Reproduce exactly the line with "Calculations on the (100)" and all the lines beneath it, stopping only at the end of the material.

═══ Working data ═══

Simulation summary

With PBE, we obtain for zinc blende indium(III) antimonide (space group F-43m) a unit-cell edge length a of 6.638 Å, a density of 5.372 g/cm^3, an average distance from each atom to its closest neighbor of 2.874 Å and an average nearest-neighbor distance around In (CN = 4) of 2.874 Å. In experiments on it, a = 6.479 Å (298 K) and the density is 5.7751 g/cm³ (zincblende, 300 K).
With PBEsol, we obtain for the (11-20) trigonal C3 Ge1 Si3 Sn1 surface (space group P3m1) (6.7 Å thick film) a vacuum work function of 4.55 eV.
Calculations on the (0001) trigonal Mo2 W1 surface (space group P-3m1) (5.4 Å thick film) with r2SCAN yield a surface formation energy of 3.37 J/m2.
Calculations on a neutral O interstitial in Sb4Se3Te3 (space group P1) (30-atom cell, from the pure elements) with r²SCAN+D4 (remark: doubtful: it includes the strain energy of another functional's geometry) yield a formation energy of -1.08 eV.
Calculations on a nanosheet of Nb3 S2 Se6 Sn1 with PBEsol yield a heat of formation of -0.66 eV atom⁻¹.
Calculations on the (110) face of cubic W (tungsten) (space group Im-3m) (9.0 Å thick film) with revPBE yield a surface formation energy of 3.32 J/m2. Experimentally, W (Im-3m) has a mean surface energy of 2.9 J/m² (crystal-vapor).
Calculations on a neutral native S interstitial in monoclinic Cd3 Hg2 S4 Se1 (space group Cm) (30 atoms per supercell, pure elements as reference) with PBE yield a formation energy of 1.35 eV.
Calculations on a sheet of HfTaSe4 (space group C2/m) (3 layers) with LDA yield an energy of cleavage of 0.35 J/m2.
Calculations on the (010) surface of InAlGa2P4 (space group Cm) (4.0 Å film) with HSE06@PBE yield a calculated Eg (direct) of 2.881 eV.
With PBEsol, we obtain for the (100) surface of Ru2Si (space group Pnma) (5.2 Å film) a N(E) within ~0.2 eV of EF of 1.058 states/eV per atom.
Calculations on hexagonal NbC (niobium(IV) carbide) (space group P-6m2) with r2SCAN yield a mean atomic volume of 11.6 Å3/atom. Measurements on NbC (Fm-3m) find a volume of 11.16 Å³/atom (diffraction).
Calculations on the (10-10) trigonal S1 Sn3 Te2 surface (space group P-3m1) (7.5 Å thick film) with LDA yield an IP of 5.15 eV.
With PBEsol, we obtain for the (100) tetragonal Hf1 O8 Si2 Th1 surface (space group I-4m2) (3.4 Å thick film) an electron affinity χ of 3.27 eV.
With PBE, we obtain for a substitutional Ag impurity at the Pt site (site 3 of 4) in monoclinic Ge1 Pt4 Si3 (space group Pm) (site fraction 1/16) (remark: doubtful: it includes the strain energy of another functional's geometry) a substitution energy E_sub of 1.90 eV.
With PBE, we obtain for a substitutional Ce impurity at the In site (site 3 of 3) in rhombohedral Ga1 In3 O6 (space group R3) (16.7% Ce substitution) (remark: doubtful: the moment doesn't fit the electron count, so bands are partly filled on this k-mesh) a net μ_spin per cell of 0.559 μB and a largest single-site spin moment (m_max) of 0.576 μB.
With SevenNet-0+D3(BJ) (machine-learned potential), we obtain for the (001) surface of ZrOS (space group P213) (8.5 Å film) a surface formation energy of 1.63 J/m2.
Calculations on a substitutional N impurity at the C site (site 2 of 3) in rhombohedral C5 Hf2 Ta3 (space group R-3m) (6.67% N substitution) with r²SCAN+SOC yield a N(E) within ~0.4 eV of EF of 0.239 states/eV per atom.
With PBE, we obtain for the (0001) surface of 4H-Ag (space group P63/mmc) (11.9 Å film) a N(E) within ~0.2 eV of EF of 0.287 states/eV per atom.
With PBE+D3(BJ), we obtain for the (110) rock salt magnesium sulphide surface (space group Fm-3m) (9.2 Å thick film) (remark: doubtful: it includes the strain energy of another functional's geometry) a surface formation energy of 1.40 J/m2.
Calculations on a neutral vacancy on the Sb sublattice in trigonal PbSb2O6 (lead metaantimonate) (space group P-31m) (27 atoms per supercell, pure elements as reference) with PBE yield a formation energy of 11.72 eV.
Calculations on the (100) face of tetragonal Mn2Sb (dimanganese antimonide) (space group P4/nmm) (3.9 Å thick film) with PBEsol (remark: not the ground state) yield a surface formation energy of 1.30 J/m2.
Calculations on monoclinic Cd9 Hg1 S12 Zn2 (space group Cm) with LDA yield a hole effective mass (harmonic mean over directions) of 0.283 m0.
Calculations on the (11-20) face of rhombohedral NaBiS2 (sodium bismuth sulfide) (space group R-3m) (8.1 Å thick film) with HSE06 yield a calculated band gap of 2.59 eV. As measured, NaBiS2 (alloy, Fm-3m) has a band gap of 1.4 eV (nanostructure, optical absorption).
Calculations on the (11-20) rhombohedral Ge2 Si1 Sn1 surface (space group R3m) (film thickness: 8.4 Å, termination: H) with LAK (remark: doubtful: it includes the strain energy of another functional's geometry) yield a surface energy referenced to the bulk and molecular H2 of 0.134 J/m2.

═══

> **Response**:
Calculations on the (100) face of tetragonal Mn2Sb (dimanganese antimonide) (space group P4/nmm) (3.9 Å thick film) with PBEsol (remark: not the ground state) yield a surface formation energy of 1.30 J/m2.
Calculations on monoclinic Cd9 Hg1 S12 Zn2 (space group Cm) with LDA yield a hole effective mass (harmonic mean over directions) of 0.283 m0.
Calculations on the (11-20) face of rhombohedral NaBiS2 (sodium bismuth sulfide) (space group R-3m) (8.1 Å thick film) with HSE06 yield a calculated band gap of 2.59 eV. As measured, NaBiS2 (alloy, Fm-3m) has a band gap of 1.4 eV (nanostructure, optical absorption).
Calculations on the (11-20) rhombohedral Ge2 Si1 Sn1 surface (space group R3m) (film thickness: 8.4 Å, termination: H) with LAK (remark: doubtful: it includes the strain energy of another functional's geometry) yield a surface energy referenced to the bulk and molecular H2 of 0.134 J/m2.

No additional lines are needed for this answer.